Speaking about the commission, Holmes said it was both the vividness of the world created by Waters in her novel and the themes it explores that had attracted him to the idea of transferring it to the stage.
“I knew Waters’ novels, loved her writing and I just thought that the subject and the aesthetic of Tipping the Velvet felt absolutely right for the Lyric,” he said. “What’s so brilliant about the novel is it is such an upfront, unapologetic celebration of sexuality that just happens to be between two women.
“Obviously it’s set at a time when that’s frowned upon but it’s also just really about the journey to love and sexual discovery and the massive, formative journey that applies to everyone, whatever your sexuality is, and yet you never see portrayed between gay women.”
While the novel was first adapted for television by the BBC in 2002 in a series starring Keeley Hawes and Anna Chancellor, Holmes said the work “somehow feels more surprising and more radical within the confines of theatre.
“It was actually only after I commissioned it that I suddenly realised how rare it is to stage such a story, particularly in a 556-seat populist theatre. People talk about Tipping the Velvet as a sexually explicit work, but is that only because it is a relationship between two women I wonder?”
Holmes described how Wade had taken advantage of the novel’s music hall backdrop in her adaptation, moving from “absolute fidelity” in her first draft to framing the whole piece “within the language of the music hall and performance”.
Expanding on this, he said: “It won’t be a musical, but because it is framed within the music hall language I think there will be song and performative numbers as part of the way of telling this story.
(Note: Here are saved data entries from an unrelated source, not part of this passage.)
Relaxed point defects in MgLa4Si3O13 (P63)

Each is one defect in a periodic cell, named by the atoms that it adds and removes. Nearby atoms may have rearranged, and its site needn't be the most stable one. Unless it was free, the lattice is the bulk crystal's, which may come from another functional.

Mg in place of one O atom (La16Mg5O51Si12, charge -1, atomic moments summing to 0.4 μB), loosely relaxed in r2SCAN:
84
Lattice="9.5618 0 0 4.7809 8.2808 0 0 0 13.9768" pbc="T T T"
La 4.752 2.756 0.044
Mg 9.534 5.52 0.095
O 3.11 0.924 0.399
O 7.147 2.238 0.379
O 3.986 5.104 0.356
O 9.557 0.037 1.157
O 8.681 4.187 1.501
O 11.108 5.482 1.495
O 8.785 6.939 1.553
Si 7.456 3.149 1.709
Si 3.064 4.96 1.704
Si 3.716 0.239 1.759
La 10.557 2.02 1.804
La 6.012 6.397 1.766
La 12.099 8.161 1.761
O 3.176 3.391 2.119
O 6.026 3.832 2.052
O 5.009 1.137 2.16
O 3.79 5.999 2.738
O 2.486 0.382 2.831
O 7.977 2.013 2.764
Mg 4.665 2.811 3.527
La 9.479 5.537 3.582
O 10.264 3.186 3.935
O 7.094 5.99 3.857
O 11.342 7.462 3.904
O 9.493 0.118 4.612
O 5.102 4.368 4.758
O 5.75 1.51 5.029
O 3.123 2.586 4.985
La 8.331 2 5.134
Si 6.632 4.95 5.139
La 2.184 0.094 5.25
Si 11.266 3.34 5.236
La 3.797 6.329 5.2
Si 10.605 8.18 5.152
O 9.208 7.387 5.312
O 11.365 4.951 5.474
O 6.191 6.319 6.155
O 10.525 2.446 6.402
O 11.476 7.722 6.491
Mg 10.192 6.117 6.927
La 4.848 2.817 6.964
Mg 8.268 4.273 6.971
O 3.116 0.892 7.393
O 4.065 5.115 7.42
O 7.418 2.227 7.538
O 4.855 8.214 8.273
O 8.967 6.962 8.515
O 11.244 5.498 8.565
La 6.085 6.254 8.63
Si 3.834 0.252 8.715
La 10.661 1.953 8.753
Si 3.172 4.888 8.767
La 12.164 8.077 8.823
O 8.587 4.025 8.926
O 5.155 1.141 9.011
Si 7.374 2.952 9.025
O 3.209 3.306 9.101
O 5.961 3.692 9.239
O 2.697 0.419 9.885
O 3.921 5.829 9.876
O 7.774 1.808 10.085
La 9.582 5.508 10.545
Mg 4.731 2.696 10.595
O 10.319 3.066 10.906
O 7.128 6.042 10.878
O 11.256 7.347 10.904
O 4.84 8.258 11.778
O 5.438 1.299 12.039
O 3.182 2.79 12.02
O 5.611 4.113 12.053
La 2.313 0.088 12.243
Si 11.24 3.351 12.227
Si 6.865 5.13 12.219
La 3.799 6.252 12.239
Si 10.599 8.023 12.243
La 8.389 1.842 12.368
O 11.145 4.945 12.516
O 8.291 4.424 12.554
O 9.308 7.101 12.611
O 11.806 7.895 13.34
O 10.523 2.475 13.409
O 6.446 6.238 13.357

Mg in place of one O atom (La16Mg5O51Si12, charge -3, atomic moments summing to 0.5 μB), loosely relaxed in r2SCAN:
84
Lattice="9.5618 0 0 4.7809 8.2808 0 0 0 13.9768" pbc="T T T"
La 4.748 2.754 0.096
Mg 9.51 5.509 0.124
O 3.091 0.913 0.434
O 7.153 2.245 0.378
O 3.967 5.106 0.392
O 14.334 8.273 1.212
O 8.65 4.197 1.515
O 11.076 5.448 1.521
O 8.766 6.936 1.576
Si 7.45 3.135 1.728
Si 3.035 4.945 1.73
Si 3.694 0.232 1.796
La 10.517 1.993 1.83
La 5.984 6.378 1.79
La 12.105 8.151 1.813
O 3.165 3.372 2.124
O 6.006 3.802 2.065
O 4.996 1.127 2.185
O 7.983 1.986 2.763
O 3.752 5.984 2.766
O 2.47 0.385 2.866
Mg 4.652 2.795 3.559
La 9.425 5.511 3.603
O 10.272 3.189 3.917
O 7.03 6.032 3.859
O 11.312 7.428 3.926
O 9.458 0.112 4.615
O 5.09 4.377 4.753
O 3.129 2.581 4.952
O 5.747 1.479 5.056
Si 6.678 4.867 5.061
La 8.292 2.158 5.23
Si 11.277 3.328 5.214
La 3.796 6.347 5.246
O 9.129 7.391 5.248
Si 10.551 8.145 5.166
La 2.112 0.082 5.325
O 11.329 4.935 5.478
O 6.333 6.152 6.248
O 10.555 2.42 6.365
O 11.356 7.622 6.513
La 4.909 2.866 6.994
Mg 10.154 5.951 6.974
Mg 7.902 4.339 7.243
O 3.182 0.918 7.393
O 3.942 5.16 7.394
O 7.298 2.144 7.721
O 4.815 8.253 7.904
O 6.3 4.22 8.488
O 8.934 6.965 8.562
La 10.477 2.029 8.737
O 11.205 5.359 8.652
La 6.04 6.498 8.681
Si 3.788 0.269 8.754
Si 3.199 4.907 8.814
La 12.14 8.134 8.756
O 8.725 3.897 9.013
O 5.087 1.134 9.181
O 3.416 3.365 9.24
Si 7.325 2.955 9.323
O 2.547 0.385 9.837
O 8.399 1.521 9.894
O 3.914 5.964 9.852
La 9.568 5.465 10.561
Mg 4.866 2.658 10.686
O 7.107 6.063 10.916
O 11.27 7.357 10.949
O 10.366 3.071 10.975
O 4.851 8.24 11.913
O 5.473 1.281 12.141
O 3.18 2.743 12.124
O 5.525 4.188 12.104
La 8.322 1.908 12.204
Si 6.841 5.139 12.24
La 2.294 0.105 12.264
Si 11.247 3.342 12.308
La 3.785 6.257 12.269
Si 10.601 7.99 12.298
O 8.264 4.434 12.596
O 11.152 4.939 12.581
O 9.287 7.092 12.636
O 6.463 6.244 13.398
O 11.774 7.827 13.419
O 10.473 2.48 13.461

Mg in place of one La atom (La15Mg5O52Si12, charge -1), loosely relaxed in r2SCAN:
84
Lattice="9.5618 0 0 4.7809 8.2808 0 0 0 13.9768" pbc="T T T"
La 4.841 2.799 0.082
Mg 9.646 5.566 0.148
O 7.313 2.205 0.379
O 4.006 5.127 0.4
O 3.147 0.94 0.486
O 4.918 8.146 1.342
O 8.935 4.099 1.471
Mg 5.651 6.14 1.525
Si 7.575 3.226 1.644
O 11.219 5.503 1.6
O 9.028 7.017 1.594
Si 3.866 0.285 1.811
La 10.643 1.907 1.806
O 6.231 4.117 1.755
Si 3.155 4.935 1.788
La 12.18 8.167 1.794
O 5.186 1.228 2.072
O 3.281 3.36 2.17
O 3.943 5.905 2.838
O 7.879 2.141 2.854
O 2.845 0.601 3.048
La 9.505 5.519 3.491
Mg 4.593 2.595 3.661
O 7.059 6.101 3.812
O 10.305 3.091 3.932
O 11.245 7.365 3.93
O 9.498 0.033 4.802
O 5.573 4.073 4.927
O 5.474 1.303 5.089
O 3.128 2.799 5.138
Si 6.789 5.145 5.11
La 8.27 1.939 5.221
La 3.754 6.248 5.209
La 2.218 0.064 5.253
Si 11.174 3.356 5.292
Si 10.573 8.002 5.282
O 8.215 4.444 5.493
O 11.076 4.95 5.588
O 9.254 7.111 5.617
O 6.341 6.197 6.307
O 10.407 2.473 6.439
O 11.742 7.832 6.414
La 4.741 2.742 7.046
Mg 9.543 5.521 7.071
O 3.045 0.896 7.433
O 7.177 2.235 7.388
O 4.005 5.124 7.395
O 4.791 8.238 8.302
O 8.66 4.195 8.523
O 11.137 5.47 8.545
O 8.748 6.921 8.571
Si 7.465 3.119 8.734
Si 3.088 4.913 8.738
Si 3.712 0.234 8.779
La 10.576 2.001 8.797
La 6.023 6.346 8.76
La 12.08 8.136 8.77
O 5.054 1.104 9.081
O 3.2 3.327 9.083
O 6.038 3.799 9.124
O 7.955 2.005 9.833
O 2.57 0.429 9.936
O 3.836 5.844 9.863
Mg 4.767 2.762 10.603
La 9.529 5.516 10.567
O 10.307 3.159 10.911
O 11.236 7.344 10.909
O 7.077 6.097 10.972
O 14.313 8.265 11.786
O 5.583 1.361 12.027
O 3.197 2.839 12.029
O 5.608 4.147 12.058
La 8.333 1.917 12.244
Si 11.237 3.349 12.253
Si 6.837 5.179 12.319
La 3.744 6.23 12.273
Si 10.606 8.051 12.251
La 2.228 0.094 12.382
O 8.274 4.463 12.578
O 11.1 4.929 12.625
O 9.276 7.176 12.587
O 10.534 2.351 13.348
O 11.778 7.855 13.379
O 6.399 6.249 13.481

Mg in place of one Si atom (La16Mg5O52Si11, charge -2), relaxed in r2SCAN:
84
Lattice="9.5618 0 0 4.7809 8.2808 0 0 0 13.9768" pbc="T T T"
La 4.796 2.784 0.06
Mg 9.578 5.535 0.122
O 3.167 0.957 0.357
O 7.208 2.248 0.401
O 4.011 5.098 0.379
O 9.562 0.027 1.214
O 8.728 4.167 1.531
O 11.165 5.461 1.527
O 8.864 6.96 1.483
Si 3.778 0.25 1.709
Si 7.489 3.143 1.747
Si 3.117 4.931 1.743
La 10.584 2.015 1.792
La 12.114 8.148 1.828
La 6.076 6.413 1.853
O 5.077 1.142 2.108
O 3.236 3.356 2.131
O 6.071 3.851 2.093
O 2.558 0.426 2.778
O 3.848 5.926 2.814
O 7.936 2.031 2.859
Mg 4.712 2.739 3.624
La 9.534 5.492 3.622
O 7.267 6.194 3.794
O 10.326 3.1 3.889
O 11.249 7.334 3.919
O 9.58 0.043 4.629
O 3.107 2.511 4.989
O 5.599 1.31 5.071
O 5.238 4.09 5.053
La 2.293 0.023 5.236
Si 11.256 3.267 5.225
La 8.357 1.942 5.277
Mg 6.838 5.082 5.296
La 3.89 6.237 5.275
Si 10.664 8.007 5.29
O 8.539 4.327 5.601
O 11.319 4.852 5.555
O 9.368 7.111 5.689
O 10.502 2.408 6.405
O 11.859 7.849 6.396
O 6.258 6.493 6.473
La 4.736 2.783 6.961
Mg 9.574 5.421 7.042
O 3.09 0.914 7.429
O 7.179 2.224 7.429
O 4.014 5.169 7.465
O 9.494 0.07 8.384
O 11.13 5.424 8.547
O 8.692 4.148 8.575
O 8.817 6.943 8.59
La 5.979 6.415 8.727
Si 3.738 0.248 8.769
La 10.586 2.04 8.761
Si 7.439 3.132 8.765
Si 3.093 4.912 8.779
La 12.037 8.177 8.768
O 5.053 1.131 9.135
O 3.207 3.327 9.112
O 6.023 3.853 9.092
O 2.555 0.427 9.896
O 7.85 2.042 9.918
O 3.797 5.845 9.923
La 9.543 5.534 10.532
Mg 4.78 2.77 10.555
O 10.299 3.151 10.905
O 7.13 6.072 10.906
O 11.246 7.371 10.916
O 9.547 0.012 11.786
O 5.544 1.361 12.045
O 3.183 2.838 12.016
O 5.631 4.13 12.029
Si 11.232 3.375 12.234
Si 6.861 5.168 12.243
La 2.247 0.123 12.265
La 8.323 1.905 12.273
La 3.75 6.276 12.28
Si 10.589 8.054 12.251
O 8.286 4.46 12.584
O 11.113 4.96 12.577
O 9.264 7.168 12.562
O 10.508 2.436 13.362
O 6.421 6.267 13.372
O 11.752 7.873 13.39

Mg in place of one Si atom (La16Mg5O52Si11, charge -1, atomic moments summing to 0.9 μB), loosely relaxed in r2SCAN:
84
Lattice="9.5618 0 0 4.7809 8.2808 0 0 0 13.9768" pbc="T T T"
La 4.793 2.78 0.055
Mg 9.582 5.524 0.109
O 3.145 0.947 0.386
O 7.212 2.236 0.412
O 4.025 5.1 0.392
O 0.012 0.016 1.227
O 8.74 4.152 1.537
O 11.174 5.456 1.533
O 8.864 6.945 1.495
Si 3.775 0.235 1.724
La 10.597 2.01 1.784
Si 7.497 3.134 1.755
Si 3.128 4.927 1.752
La 6.059 6.395 1.821
La 12.11 8.146 1.811
O 5.073 1.132 2.113
O 3.241 3.352 2.143
O 6.081 3.846 2.107
O 2.565 0.386 2.817
O 3.853 5.927 2.826
O 7.935 2.021 2.874
Mg 4.726 2.715 3.593
La 9.584 5.501 3.566
O 7.29 6.172 3.819
O 10.325 3.102 3.888
O 11.253 7.346 3.916
O 9.587 0.046 4.656
O 3.113 2.542 5.015
O 5.201 4.097 5.025
O 5.577 1.318 5.067
Si 11.244 3.291 5.222
La 2.294 0.012 5.266
La 8.362 1.882 5.268
Mg 6.811 5.063 5.313
La 3.862 6.233 5.276
Si 10.653 8.016 5.282
O 11.302 4.876 5.533
O 8.534 4.34 5.601
O 9.362 7.108 5.675
O 10.483 2.445 6.403
O 11.855 7.867 6.383
O 6.266 6.485 6.468
La 4.73 2.768 7.003
Mg 9.577 5.473 7.077
O 3.086 0.922 7.425
O 7.175 2.252 7.399
O 4.021 5.158 7.451
O 9.501 0.077 8.354
O 11.137 5.443 8.535
O 8.693 4.162 8.553
O 8.805 6.943 8.582
Si 7.445 3.142 8.749
La 5.979 6.428 8.749
Si 3.729 0.247 8.768
La 10.581 2.049 8.778
Si 3.095 4.921 8.77
La 12.041 8.172 8.766
O 5.045 1.136 9.122
O 3.208 3.336 9.11
O 6.026 3.853 9.09
O 2.549 0.428 9.894
O 7.869 2.042 9.887
O 3.807 5.858 9.907
La 9.55 5.535 10.535
Mg 4.78 2.774 10.57
O 10.297 3.153 10.907
O 7.129 6.074 10.909
O 11.246 7.369 10.91
O 9.544 0.009 11.775
O 5.551 1.363 12.042
O 3.18 2.83 12.021
O 5.629 4.132 12.031
Si 11.229 3.371 12.239
Si 6.858 5.169 12.246
Si 10.593 8.054 12.247
La 2.249 0.125 12.274
La 8.32 1.914 12.267
La 3.746 6.261 12.277
O 8.284 4.464 12.586
O 11.111 4.955 12.587
O 9.266 7.173 12.564
O 10.503 2.427 13.365
O 6.417 6.27 13.376
O 11.759 7.871 13.385

Si in place of one O atom (La16Mg4O51Si13, charge +2), loosely relaxed in r2SCAN:
84
Lattice="9.5618 0 0 4.7809 8.2808 0 0 0 13.9768" pbc="T T T"
La 4.768 2.837 0.082
Mg 9.591 5.513 0.12
O 3.304 1.023 0.392
O 7.058 2.306 0.403
O 4.046 5.205 0.405
O 8.755 4.167 1.49
O 11.167 5.423 1.609
O 8.852 7.002 1.591
Si 7.507 3.154 1.736
Si 3.759 0.306 1.784
Si 3.173 5.058 1.783
La 6.18 6.333 1.778
La 11.911 8.258 1.798
La 10.763 2.342 1.92
O 3.322 3.489 2.223
O 6.129 3.905 2.172
O 5.049 1.184 2.253
O 2.476 0.462 2.8
O 7.999 2.016 2.809
O 3.909 6.131 2.773
La 9.566 5.586 3.62
Mg 4.826 2.808 3.654
O 7.161 6.102 3.924
O 11.24 7.386 3.916
O 10.294 3.218 3.97
O 9.563 0.056 4.768
O 5.607 4.174 5.036
O 5.582 1.39 5.068
O 3.162 2.806 5.054
La 2.255 0.161 5.277
La 8.31 1.929 5.278
Si 11.237 3.401 5.314
Si 6.851 5.191 5.262
La 3.786 6.306 5.275
Si 10.606 8.078 5.266
O 8.271 4.492 5.629
O 11.136 4.988 5.633
O 9.28 7.203 5.604
O 10.482 2.449 6.402
O 6.38 6.312 6.357
O 11.8 7.879 6.366
La 4.766 2.753 7.052
Mg 9.555 5.515 7.1
O 3.076 0.902 7.419
O 7.183 2.207 7.384
O 4.019 5.124 7.402
O 14.308 8.247 8.321
O 8.707 4.111 8.561
O 11.147 5.447 8.551
O 8.791 6.897 8.551
Si 7.457 3.087 8.733
Si 3.102 4.899 8.738
La 6.012 6.353 8.738
La 12.034 8.111 8.734
Si 3.72 0.203 8.754
La 10.575 1.98 8.758
O 5.037 1.088 9.116
O 3.201 3.319 9.11
O 6.04 3.8 9.092
O 7.871 1.948 9.84
O 2.534 0.366 9.879
O 3.842 5.835 9.87
Mg 4.718 2.703 10.529
La 9.54 5.422 10.5
O 10.231 3.002 10.939
O 7.099 6.052 10.913
O 11.277 7.26 10.95
O 3.133 2.73 12.04
O 5.601 4.062 11.999
O 5.484 1.231 12.058
La 8.041 1.988 12.2
Si 6.849 5.091 12.211
La 3.606 6.053 12.208
La 2.53 0.007 12.282
Si 11.158 3.188 12.256
Si 10.597 7.937 12.278
O 4.765 8.226 12.281
O 8.268 4.334 12.452
O 9.3 7.002 12.597
O 11.056 4.747 12.708
O 10.424 2.187 13.399
O 6.569 6.099 13.447
O 11.698 7.729 13.455
Si 9.773 0.45 13.902

Si in place of one O atom (La16Mg4O51Si13, charge +4), loosely relaxed in r2SCAN:
84
Lattice="9.5618 0 0 4.7809 8.2808 0 0 0 13.9768" pbc="T T T"
La 4.798 2.724 0.001
Mg 9.523 5.389 0.147
O 2.556 0.579 0.269
O 7.176 2.224 0.392
O 4.053 5.09 0.395
O 4.935 0.863 1.507
O 8.517 6.783 1.531
Si 3.522 0.099 1.602
O 8.675 4.141 1.6
O 11.099 5.299 1.553
Si 3.113 4.964 1.733
Si 7.491 3.059 1.765
La 6.096 6.097 1.768
La 11.989 8.199 1.801
La 10.654 2.456 2.177
O 3.299 3.393 2.181
O 6.052 3.709 2.184
O 2.549 0.55 2.817
O 8.027 1.922 2.809
O 3.812 6.04 2.753
Mg 4.69 2.982 3.723
La 9.452 5.659 3.652
O 11.136 7.44 3.82
O 7.054 6.114 3.913
O 10.151 3.357 4.114
O 9.492 0.116 4.702
O 5.502 1.49 4.886
O 3.072 2.961 5.058
O 5.513 4.268 5.071
La 2.201 0.228 5.236
Si 10.515 8.183 5.157
La 8.248 1.967 5.312
Si 6.77 5.266 5.296
La 3.717 6.378 5.296
Si 11.157 3.518 5.42
O 9.184 7.319 5.489
O 8.179 4.576 5.696
O 11.052 5.096 5.753
O 6.297 6.426 6.345
O 11.705 8.016 6.27
O 10.437 2.495 6.458
La 4.743 2.83 7.034
Mg 9.528 5.522 7.129
O 3.151 0.967 7.312
O 7.16 2.223 7.419
O 4.015 5.183 7.436
O 14.226 8.267 8.328
O 8.902 6.931 8.478
Si 3.745 0.215 8.624
O 8.748 4.105 8.598
O 11.206 5.511 8.633
Si 7.455 3.13 8.745
La 6.005 6.374 8.712
La 11.955 8.146 8.693
La 10.526 1.988 8.755
Si 3.145 4.919 8.796
O 3.195 3.325 9.12
O 6.037 3.858 9.055
O 4.981 1.118 9.18
O 2.453 0.26 9.656
O 7.815 2 9.888
O 3.954 5.755 9.96
Mg 4.786 2.797 10.439
La 9.718 5.373 10.522
O 7.259 5.982 10.887
O 10.245 2.933 11.02
O 11.432 7.302 10.972
La 7.702 8.214 11.872
O 3.162 2.51 12.049
O 5.779 3.927 11.974
O 5.481 1.131 12.163
La 8.134 2.022 12.167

Yes, it’s a challenge to take on, but a challenge in the right way, I think. It’s a really, big theatrical, populist but surprising show, and something that is very Lyric in its flavour.”
The commission comes as Waters’ sixth book, The Paying Guests, was shortlisted for the Bailey’s women’s prize for fiction.
Tipping the Velvet is part of the Lyric’s first season following a multimillion-pound capital development and the building of a new wing, which officially opens at the end of April. The first production to be staged at the renovated theatre will be a musical production of Bugsy Malone, which will run until August. Tipping the Velvet will open on 18 September.